* _Try it_:
Reproduce verbatim the lines of the material below, starting at the line with "BiPO4 (No. 63)" and ending at the line with "Fe2Co3Ga (P-3m1) was", both inclusive; skip the rest.
== Records for the exercise ==
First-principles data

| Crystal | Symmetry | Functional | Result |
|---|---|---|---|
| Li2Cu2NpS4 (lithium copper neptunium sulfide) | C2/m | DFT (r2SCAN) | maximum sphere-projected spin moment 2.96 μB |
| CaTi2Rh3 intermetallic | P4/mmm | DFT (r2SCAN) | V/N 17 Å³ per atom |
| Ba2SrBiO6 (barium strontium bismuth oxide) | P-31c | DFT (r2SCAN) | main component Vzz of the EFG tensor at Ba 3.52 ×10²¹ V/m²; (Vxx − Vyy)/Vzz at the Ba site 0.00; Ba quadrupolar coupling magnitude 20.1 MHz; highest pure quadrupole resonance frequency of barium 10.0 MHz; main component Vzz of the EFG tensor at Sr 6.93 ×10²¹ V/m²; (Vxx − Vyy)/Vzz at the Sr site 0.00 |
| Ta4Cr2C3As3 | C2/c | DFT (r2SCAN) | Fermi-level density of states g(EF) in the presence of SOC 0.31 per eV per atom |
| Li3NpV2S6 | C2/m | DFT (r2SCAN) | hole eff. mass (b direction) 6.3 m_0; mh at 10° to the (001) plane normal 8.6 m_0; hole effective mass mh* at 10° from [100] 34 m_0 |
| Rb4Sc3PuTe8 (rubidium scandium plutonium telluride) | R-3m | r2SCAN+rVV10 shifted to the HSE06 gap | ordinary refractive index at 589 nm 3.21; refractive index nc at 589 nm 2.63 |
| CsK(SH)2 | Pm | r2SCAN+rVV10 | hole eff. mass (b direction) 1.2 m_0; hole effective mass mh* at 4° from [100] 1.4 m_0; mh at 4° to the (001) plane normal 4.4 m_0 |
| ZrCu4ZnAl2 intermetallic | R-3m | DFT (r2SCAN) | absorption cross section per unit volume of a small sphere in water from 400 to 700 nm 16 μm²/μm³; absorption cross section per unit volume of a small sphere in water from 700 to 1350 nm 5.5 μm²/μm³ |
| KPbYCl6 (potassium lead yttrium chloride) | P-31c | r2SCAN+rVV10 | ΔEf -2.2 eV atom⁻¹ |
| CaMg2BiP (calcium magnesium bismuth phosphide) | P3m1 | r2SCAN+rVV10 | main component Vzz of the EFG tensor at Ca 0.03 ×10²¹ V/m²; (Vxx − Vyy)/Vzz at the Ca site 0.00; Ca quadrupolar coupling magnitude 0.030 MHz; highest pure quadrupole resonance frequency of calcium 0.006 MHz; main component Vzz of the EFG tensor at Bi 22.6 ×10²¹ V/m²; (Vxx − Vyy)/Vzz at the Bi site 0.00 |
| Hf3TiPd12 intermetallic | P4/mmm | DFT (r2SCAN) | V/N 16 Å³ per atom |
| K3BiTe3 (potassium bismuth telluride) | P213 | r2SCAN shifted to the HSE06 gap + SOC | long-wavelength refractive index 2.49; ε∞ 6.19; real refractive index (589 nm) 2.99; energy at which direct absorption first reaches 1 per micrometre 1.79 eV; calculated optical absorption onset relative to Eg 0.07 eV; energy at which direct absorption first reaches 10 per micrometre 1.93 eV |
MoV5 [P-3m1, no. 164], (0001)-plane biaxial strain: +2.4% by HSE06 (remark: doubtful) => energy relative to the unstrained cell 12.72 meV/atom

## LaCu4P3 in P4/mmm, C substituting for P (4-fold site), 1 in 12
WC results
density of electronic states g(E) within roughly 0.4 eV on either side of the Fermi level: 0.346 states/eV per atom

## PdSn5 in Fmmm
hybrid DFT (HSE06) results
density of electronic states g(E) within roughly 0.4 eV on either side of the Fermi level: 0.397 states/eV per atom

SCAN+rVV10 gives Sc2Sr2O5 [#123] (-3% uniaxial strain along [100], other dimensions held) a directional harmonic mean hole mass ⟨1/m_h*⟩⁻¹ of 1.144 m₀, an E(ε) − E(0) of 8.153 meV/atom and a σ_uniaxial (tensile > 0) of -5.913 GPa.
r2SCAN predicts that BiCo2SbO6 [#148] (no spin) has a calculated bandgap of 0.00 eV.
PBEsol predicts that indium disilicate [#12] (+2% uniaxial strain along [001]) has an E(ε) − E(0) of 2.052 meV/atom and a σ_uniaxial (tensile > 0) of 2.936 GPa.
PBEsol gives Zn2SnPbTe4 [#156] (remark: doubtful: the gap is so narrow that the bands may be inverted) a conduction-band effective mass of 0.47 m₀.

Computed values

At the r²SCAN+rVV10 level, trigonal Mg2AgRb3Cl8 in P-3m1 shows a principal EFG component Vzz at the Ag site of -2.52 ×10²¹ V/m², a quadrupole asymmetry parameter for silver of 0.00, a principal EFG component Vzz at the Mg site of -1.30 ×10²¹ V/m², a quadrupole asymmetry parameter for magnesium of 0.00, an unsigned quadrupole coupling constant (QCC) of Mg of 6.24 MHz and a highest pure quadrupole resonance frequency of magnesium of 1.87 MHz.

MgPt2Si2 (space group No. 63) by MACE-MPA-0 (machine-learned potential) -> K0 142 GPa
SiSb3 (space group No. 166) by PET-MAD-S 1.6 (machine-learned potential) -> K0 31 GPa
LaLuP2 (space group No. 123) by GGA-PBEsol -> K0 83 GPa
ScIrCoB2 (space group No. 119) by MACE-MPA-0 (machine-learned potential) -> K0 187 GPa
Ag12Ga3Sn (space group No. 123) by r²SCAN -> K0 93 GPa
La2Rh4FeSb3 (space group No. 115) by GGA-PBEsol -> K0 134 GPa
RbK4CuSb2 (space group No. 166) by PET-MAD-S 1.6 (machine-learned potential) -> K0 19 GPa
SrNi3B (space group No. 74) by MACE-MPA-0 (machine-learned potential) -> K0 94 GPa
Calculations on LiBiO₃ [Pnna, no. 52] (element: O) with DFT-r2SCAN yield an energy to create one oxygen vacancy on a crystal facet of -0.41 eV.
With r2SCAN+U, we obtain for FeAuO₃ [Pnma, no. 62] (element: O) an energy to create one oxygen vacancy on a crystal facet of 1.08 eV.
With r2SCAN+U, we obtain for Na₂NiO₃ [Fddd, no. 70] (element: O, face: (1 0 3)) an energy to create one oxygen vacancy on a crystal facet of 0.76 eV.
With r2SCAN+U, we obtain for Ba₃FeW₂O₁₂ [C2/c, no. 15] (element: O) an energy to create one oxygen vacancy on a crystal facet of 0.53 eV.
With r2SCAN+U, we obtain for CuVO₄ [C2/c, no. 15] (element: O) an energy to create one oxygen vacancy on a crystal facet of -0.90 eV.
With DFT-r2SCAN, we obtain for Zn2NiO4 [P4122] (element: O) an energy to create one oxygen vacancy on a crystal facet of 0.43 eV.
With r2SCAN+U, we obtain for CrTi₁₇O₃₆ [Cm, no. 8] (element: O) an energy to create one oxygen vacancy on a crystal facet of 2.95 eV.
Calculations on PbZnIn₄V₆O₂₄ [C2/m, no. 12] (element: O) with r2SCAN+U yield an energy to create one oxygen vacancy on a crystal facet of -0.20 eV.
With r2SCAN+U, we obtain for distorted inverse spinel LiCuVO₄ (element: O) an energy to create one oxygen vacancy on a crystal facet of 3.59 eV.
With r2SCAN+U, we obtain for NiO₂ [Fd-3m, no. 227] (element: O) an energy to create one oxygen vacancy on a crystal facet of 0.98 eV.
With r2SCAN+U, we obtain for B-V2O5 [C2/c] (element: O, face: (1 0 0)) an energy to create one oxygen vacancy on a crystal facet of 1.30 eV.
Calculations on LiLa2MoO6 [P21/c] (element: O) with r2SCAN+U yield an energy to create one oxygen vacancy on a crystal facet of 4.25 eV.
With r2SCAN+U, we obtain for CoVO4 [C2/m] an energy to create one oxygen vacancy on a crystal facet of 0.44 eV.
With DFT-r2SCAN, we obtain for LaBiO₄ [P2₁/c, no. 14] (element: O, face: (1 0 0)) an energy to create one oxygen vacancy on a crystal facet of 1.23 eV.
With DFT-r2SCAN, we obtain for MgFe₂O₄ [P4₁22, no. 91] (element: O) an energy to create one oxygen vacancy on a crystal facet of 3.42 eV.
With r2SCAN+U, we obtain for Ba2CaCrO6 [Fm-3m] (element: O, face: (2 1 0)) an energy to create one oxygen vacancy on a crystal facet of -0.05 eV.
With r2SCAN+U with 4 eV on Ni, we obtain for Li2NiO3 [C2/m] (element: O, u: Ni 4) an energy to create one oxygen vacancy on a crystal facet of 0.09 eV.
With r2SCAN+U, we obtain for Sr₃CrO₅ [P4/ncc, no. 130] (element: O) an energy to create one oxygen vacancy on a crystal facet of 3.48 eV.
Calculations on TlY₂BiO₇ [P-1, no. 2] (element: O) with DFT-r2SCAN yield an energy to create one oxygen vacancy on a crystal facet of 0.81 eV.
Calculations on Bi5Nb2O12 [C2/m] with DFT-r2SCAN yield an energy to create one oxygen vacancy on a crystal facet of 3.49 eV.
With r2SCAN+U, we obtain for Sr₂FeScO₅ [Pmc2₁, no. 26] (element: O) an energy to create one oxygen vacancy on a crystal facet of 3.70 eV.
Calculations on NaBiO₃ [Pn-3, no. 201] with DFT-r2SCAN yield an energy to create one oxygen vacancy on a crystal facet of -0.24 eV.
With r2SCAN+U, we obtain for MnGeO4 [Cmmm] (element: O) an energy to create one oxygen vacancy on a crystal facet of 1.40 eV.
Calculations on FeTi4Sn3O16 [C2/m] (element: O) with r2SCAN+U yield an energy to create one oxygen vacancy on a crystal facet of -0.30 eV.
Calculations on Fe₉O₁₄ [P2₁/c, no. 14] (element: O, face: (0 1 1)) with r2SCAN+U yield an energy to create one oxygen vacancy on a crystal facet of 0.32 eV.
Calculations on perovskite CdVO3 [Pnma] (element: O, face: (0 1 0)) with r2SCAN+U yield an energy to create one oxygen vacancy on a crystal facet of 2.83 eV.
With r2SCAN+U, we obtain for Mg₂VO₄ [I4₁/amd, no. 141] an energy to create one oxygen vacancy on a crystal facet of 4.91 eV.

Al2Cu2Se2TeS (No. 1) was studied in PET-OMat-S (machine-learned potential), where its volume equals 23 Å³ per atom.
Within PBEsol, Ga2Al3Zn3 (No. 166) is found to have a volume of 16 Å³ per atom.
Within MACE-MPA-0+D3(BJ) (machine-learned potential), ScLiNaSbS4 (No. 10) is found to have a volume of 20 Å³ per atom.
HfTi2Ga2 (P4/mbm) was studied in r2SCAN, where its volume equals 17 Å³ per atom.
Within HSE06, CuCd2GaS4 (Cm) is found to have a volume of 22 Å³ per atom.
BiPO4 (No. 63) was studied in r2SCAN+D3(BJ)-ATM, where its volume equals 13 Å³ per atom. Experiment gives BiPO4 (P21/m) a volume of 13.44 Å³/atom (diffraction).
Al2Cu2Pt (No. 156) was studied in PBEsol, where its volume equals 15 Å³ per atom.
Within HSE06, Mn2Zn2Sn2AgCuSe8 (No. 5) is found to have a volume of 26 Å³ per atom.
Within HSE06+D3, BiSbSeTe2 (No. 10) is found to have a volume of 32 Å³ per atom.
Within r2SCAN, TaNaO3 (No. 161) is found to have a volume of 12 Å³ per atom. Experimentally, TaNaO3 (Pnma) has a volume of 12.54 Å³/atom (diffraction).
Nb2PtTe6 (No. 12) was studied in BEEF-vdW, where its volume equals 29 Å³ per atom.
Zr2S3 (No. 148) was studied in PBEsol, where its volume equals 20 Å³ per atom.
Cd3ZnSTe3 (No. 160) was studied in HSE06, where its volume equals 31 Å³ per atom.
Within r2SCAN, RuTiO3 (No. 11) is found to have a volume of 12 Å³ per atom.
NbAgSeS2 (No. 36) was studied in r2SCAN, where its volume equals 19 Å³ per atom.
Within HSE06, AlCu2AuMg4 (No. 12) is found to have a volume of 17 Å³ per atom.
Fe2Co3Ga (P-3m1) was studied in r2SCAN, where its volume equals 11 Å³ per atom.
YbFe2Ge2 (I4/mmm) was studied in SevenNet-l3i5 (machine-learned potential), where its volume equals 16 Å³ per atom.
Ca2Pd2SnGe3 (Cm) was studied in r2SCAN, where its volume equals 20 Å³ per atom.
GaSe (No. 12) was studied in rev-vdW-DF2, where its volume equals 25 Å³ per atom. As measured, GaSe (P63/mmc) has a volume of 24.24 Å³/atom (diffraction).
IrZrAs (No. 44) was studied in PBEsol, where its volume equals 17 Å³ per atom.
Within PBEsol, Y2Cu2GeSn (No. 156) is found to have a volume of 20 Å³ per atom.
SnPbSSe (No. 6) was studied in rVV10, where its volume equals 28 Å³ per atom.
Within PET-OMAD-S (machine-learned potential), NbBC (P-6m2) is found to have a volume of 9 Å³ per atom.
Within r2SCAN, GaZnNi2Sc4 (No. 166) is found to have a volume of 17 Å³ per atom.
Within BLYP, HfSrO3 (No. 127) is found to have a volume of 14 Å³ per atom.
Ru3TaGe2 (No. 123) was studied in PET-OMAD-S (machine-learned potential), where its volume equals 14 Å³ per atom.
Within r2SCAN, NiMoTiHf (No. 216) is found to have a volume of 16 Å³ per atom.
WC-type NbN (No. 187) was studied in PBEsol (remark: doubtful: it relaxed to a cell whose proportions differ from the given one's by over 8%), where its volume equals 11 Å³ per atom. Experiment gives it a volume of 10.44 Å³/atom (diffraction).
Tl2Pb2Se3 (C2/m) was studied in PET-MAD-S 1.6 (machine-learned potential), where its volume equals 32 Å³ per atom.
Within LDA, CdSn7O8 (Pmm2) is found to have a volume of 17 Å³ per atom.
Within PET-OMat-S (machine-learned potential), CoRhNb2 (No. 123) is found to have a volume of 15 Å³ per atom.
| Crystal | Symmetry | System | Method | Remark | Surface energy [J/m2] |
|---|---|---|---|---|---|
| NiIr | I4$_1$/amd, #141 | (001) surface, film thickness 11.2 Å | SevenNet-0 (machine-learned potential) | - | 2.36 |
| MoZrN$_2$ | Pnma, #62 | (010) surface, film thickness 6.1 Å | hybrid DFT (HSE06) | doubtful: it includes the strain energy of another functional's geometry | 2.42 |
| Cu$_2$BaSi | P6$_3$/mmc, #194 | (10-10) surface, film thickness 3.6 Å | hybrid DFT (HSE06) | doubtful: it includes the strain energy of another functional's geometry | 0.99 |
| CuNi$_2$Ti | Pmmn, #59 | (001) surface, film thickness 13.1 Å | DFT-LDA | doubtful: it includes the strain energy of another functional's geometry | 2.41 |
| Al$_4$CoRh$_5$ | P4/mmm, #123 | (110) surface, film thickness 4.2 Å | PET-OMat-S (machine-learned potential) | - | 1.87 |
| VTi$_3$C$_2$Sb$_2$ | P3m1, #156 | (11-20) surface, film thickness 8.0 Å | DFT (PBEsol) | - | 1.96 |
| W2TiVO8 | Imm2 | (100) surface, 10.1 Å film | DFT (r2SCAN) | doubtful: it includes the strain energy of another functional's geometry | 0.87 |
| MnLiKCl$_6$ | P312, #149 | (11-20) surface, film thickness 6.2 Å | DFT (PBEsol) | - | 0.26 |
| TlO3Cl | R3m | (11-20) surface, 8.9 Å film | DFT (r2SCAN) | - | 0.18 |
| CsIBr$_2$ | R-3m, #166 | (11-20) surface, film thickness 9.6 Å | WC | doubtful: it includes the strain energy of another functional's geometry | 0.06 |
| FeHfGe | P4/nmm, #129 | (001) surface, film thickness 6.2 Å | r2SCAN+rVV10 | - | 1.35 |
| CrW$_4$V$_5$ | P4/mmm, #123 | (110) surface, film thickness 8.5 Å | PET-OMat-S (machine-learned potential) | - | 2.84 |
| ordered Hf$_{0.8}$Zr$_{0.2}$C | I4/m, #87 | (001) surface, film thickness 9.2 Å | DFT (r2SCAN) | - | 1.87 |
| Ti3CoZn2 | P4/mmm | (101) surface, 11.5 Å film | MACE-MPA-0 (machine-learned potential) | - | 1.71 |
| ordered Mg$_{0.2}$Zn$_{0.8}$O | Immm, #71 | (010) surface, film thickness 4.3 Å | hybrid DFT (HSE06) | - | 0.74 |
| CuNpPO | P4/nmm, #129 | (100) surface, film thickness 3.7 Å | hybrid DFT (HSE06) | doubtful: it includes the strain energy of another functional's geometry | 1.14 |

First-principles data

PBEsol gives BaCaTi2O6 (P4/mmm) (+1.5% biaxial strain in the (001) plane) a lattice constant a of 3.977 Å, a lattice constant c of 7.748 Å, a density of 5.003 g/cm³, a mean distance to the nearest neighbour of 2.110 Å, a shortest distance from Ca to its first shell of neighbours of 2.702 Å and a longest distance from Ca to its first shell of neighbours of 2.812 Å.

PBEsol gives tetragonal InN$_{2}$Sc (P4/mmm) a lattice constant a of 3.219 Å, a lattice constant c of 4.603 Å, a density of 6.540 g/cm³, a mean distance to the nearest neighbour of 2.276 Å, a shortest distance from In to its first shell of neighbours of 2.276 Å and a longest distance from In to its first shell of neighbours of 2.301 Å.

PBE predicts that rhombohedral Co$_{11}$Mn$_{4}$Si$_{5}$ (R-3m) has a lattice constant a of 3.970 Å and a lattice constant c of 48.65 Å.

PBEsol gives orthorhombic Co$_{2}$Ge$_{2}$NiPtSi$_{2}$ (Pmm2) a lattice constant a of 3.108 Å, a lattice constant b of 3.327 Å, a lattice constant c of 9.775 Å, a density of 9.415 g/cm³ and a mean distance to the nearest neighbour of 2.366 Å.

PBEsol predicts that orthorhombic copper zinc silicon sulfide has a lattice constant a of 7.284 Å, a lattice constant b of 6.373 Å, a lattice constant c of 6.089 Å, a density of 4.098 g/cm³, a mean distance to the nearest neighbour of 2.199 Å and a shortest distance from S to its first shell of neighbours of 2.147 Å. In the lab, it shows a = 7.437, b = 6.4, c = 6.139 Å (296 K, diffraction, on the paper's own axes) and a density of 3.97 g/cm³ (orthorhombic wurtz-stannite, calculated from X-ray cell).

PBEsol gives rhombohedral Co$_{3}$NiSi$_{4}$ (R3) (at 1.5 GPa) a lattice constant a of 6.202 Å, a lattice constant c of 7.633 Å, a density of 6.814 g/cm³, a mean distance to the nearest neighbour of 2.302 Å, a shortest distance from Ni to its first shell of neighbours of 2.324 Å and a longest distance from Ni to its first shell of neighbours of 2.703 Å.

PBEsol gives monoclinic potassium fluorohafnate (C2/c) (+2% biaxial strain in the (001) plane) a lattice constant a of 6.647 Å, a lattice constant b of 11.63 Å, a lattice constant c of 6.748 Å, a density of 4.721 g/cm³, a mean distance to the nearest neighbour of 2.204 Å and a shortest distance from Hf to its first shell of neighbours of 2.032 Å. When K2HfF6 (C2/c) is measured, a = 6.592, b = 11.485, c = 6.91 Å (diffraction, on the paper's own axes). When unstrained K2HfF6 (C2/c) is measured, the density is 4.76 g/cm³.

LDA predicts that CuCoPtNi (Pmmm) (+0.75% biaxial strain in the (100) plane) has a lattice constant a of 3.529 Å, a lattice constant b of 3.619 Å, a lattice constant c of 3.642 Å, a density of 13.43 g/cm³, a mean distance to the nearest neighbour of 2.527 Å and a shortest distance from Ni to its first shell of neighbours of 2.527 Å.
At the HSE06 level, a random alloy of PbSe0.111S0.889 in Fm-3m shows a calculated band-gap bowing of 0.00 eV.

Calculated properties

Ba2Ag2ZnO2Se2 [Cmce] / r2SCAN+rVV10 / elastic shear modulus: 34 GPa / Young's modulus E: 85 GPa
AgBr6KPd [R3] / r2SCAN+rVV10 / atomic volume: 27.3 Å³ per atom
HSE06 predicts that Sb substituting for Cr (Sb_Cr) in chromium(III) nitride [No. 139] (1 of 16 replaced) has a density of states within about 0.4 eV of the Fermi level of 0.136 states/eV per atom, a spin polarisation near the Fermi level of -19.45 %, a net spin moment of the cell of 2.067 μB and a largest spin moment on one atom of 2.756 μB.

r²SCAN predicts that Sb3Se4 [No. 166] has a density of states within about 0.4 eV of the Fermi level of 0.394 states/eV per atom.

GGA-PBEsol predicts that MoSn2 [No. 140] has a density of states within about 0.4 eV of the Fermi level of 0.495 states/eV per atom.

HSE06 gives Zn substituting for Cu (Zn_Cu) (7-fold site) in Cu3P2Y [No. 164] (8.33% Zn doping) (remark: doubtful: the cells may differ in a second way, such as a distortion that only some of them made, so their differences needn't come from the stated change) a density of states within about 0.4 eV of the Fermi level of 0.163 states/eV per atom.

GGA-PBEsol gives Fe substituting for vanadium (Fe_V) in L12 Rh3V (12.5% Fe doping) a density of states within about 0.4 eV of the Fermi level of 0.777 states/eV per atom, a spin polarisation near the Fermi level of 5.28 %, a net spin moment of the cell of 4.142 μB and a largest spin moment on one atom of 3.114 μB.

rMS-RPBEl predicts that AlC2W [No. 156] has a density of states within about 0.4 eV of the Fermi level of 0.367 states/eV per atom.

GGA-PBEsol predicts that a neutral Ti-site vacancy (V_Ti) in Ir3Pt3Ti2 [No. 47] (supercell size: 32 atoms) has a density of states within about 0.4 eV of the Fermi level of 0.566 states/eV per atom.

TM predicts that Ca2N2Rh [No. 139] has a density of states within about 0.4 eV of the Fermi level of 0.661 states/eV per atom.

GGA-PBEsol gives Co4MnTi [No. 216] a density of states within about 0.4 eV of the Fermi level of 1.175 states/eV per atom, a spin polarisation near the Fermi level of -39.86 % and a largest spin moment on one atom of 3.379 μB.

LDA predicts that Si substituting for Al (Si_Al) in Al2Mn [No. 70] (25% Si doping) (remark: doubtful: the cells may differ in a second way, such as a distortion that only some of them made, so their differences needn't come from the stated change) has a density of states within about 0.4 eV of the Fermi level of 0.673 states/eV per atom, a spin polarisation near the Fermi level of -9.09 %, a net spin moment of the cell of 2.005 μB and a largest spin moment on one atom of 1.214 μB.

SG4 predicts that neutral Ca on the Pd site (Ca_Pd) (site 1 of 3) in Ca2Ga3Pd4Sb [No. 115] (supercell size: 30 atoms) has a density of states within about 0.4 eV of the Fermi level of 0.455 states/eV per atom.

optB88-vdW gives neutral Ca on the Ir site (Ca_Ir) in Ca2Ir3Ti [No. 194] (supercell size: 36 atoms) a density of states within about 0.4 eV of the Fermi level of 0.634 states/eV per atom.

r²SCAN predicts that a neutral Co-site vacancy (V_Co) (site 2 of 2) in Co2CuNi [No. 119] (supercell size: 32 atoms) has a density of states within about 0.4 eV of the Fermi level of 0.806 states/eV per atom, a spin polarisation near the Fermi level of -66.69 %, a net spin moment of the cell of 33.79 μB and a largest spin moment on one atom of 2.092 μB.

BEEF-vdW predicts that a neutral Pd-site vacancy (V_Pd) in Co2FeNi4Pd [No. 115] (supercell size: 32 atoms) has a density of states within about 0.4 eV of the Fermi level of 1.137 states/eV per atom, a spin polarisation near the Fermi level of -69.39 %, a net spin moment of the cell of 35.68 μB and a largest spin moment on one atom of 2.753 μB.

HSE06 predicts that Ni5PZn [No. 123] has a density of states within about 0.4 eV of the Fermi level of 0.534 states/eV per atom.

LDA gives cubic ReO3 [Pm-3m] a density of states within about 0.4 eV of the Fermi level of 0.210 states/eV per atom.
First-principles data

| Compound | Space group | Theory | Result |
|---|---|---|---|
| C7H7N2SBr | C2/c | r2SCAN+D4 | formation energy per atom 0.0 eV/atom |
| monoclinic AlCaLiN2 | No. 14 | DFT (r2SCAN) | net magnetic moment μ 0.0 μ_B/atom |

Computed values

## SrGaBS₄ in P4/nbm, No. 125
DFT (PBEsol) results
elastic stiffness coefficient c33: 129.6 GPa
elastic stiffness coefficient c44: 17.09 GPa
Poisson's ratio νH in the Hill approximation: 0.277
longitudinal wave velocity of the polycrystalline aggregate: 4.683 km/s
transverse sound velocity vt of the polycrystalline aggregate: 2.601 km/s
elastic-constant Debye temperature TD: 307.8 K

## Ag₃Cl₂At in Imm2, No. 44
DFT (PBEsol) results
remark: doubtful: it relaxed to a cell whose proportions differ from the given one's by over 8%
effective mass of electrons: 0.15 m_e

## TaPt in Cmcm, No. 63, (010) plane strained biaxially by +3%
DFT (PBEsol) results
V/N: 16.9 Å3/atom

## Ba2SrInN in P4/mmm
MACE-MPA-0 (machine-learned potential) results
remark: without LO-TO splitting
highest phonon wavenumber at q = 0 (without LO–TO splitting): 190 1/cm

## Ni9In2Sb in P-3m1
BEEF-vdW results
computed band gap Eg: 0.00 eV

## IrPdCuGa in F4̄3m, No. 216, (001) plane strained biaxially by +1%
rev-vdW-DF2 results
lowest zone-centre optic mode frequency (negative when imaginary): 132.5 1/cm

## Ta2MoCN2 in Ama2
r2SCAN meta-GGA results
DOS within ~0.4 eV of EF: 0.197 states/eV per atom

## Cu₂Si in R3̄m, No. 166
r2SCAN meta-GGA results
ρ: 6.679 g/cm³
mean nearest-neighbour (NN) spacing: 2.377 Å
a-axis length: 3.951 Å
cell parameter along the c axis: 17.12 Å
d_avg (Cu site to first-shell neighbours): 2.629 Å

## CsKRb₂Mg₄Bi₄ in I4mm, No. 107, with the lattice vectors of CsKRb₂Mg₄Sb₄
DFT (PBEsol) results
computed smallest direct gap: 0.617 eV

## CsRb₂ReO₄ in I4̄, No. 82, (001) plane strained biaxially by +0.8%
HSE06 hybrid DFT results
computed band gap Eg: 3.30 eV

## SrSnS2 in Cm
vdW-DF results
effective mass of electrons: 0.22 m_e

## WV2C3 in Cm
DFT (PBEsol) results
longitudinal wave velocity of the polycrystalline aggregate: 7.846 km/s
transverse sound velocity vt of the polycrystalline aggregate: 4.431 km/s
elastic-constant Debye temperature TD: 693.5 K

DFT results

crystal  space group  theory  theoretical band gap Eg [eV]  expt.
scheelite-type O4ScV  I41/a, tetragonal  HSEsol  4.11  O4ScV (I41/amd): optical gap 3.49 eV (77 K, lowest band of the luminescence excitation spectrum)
===
* _Written solution_:
BiPO4 (No. 63) was studied in r2SCAN+D3(BJ)-ATM, where its volume equals 13 Å³ per atom. Experiment gives BiPO4 (P21/m) a volume of 13.44 Å³/atom (diffraction).
Al2Cu2Pt (No. 156) was studied in PBEsol, where its volume equals 15 Å³ per atom.
Within HSE06, Mn2Zn2Sn2AgCuSe8 (No. 5) is found to have a volume of 26 Å³ per atom.
Within HSE06+D3, BiSbSeTe2 (No. 10) is found to have a volume of 32 Å³ per atom.
Within r2SCAN, TaNaO3 (No. 161) is found to have a volume of 12 Å³ per atom. Experimentally, TaNaO3 (Pnma) has a volume of 12.54 Å³/atom (diffraction).
Nb2PtTe6 (No. 12) was studied in BEEF-vdW, where its volume equals 29 Å³ per atom.
Zr2S3 (No. 148) was studied in PBEsol, where its volume equals 20 Å³ per atom.
Cd3ZnSTe3 (No. 160) was studied in HSE06, where its volume equals 31 Å³ per atom.
Within r2SCAN, RuTiO3 (No. 11) is found to have a volume of 12 Å³ per atom.
NbAgSeS2 (No. 36) was studied in r2SCAN, where its volume equals 19 Å³ per atom.
Within HSE06, AlCu2AuMg4 (No. 12) is found to have a volume of 17 Å³ per atom.
Fe2Co3Ga (P-3m1) was studied in r2SCAN, where its volume equals 11 Å³ per atom.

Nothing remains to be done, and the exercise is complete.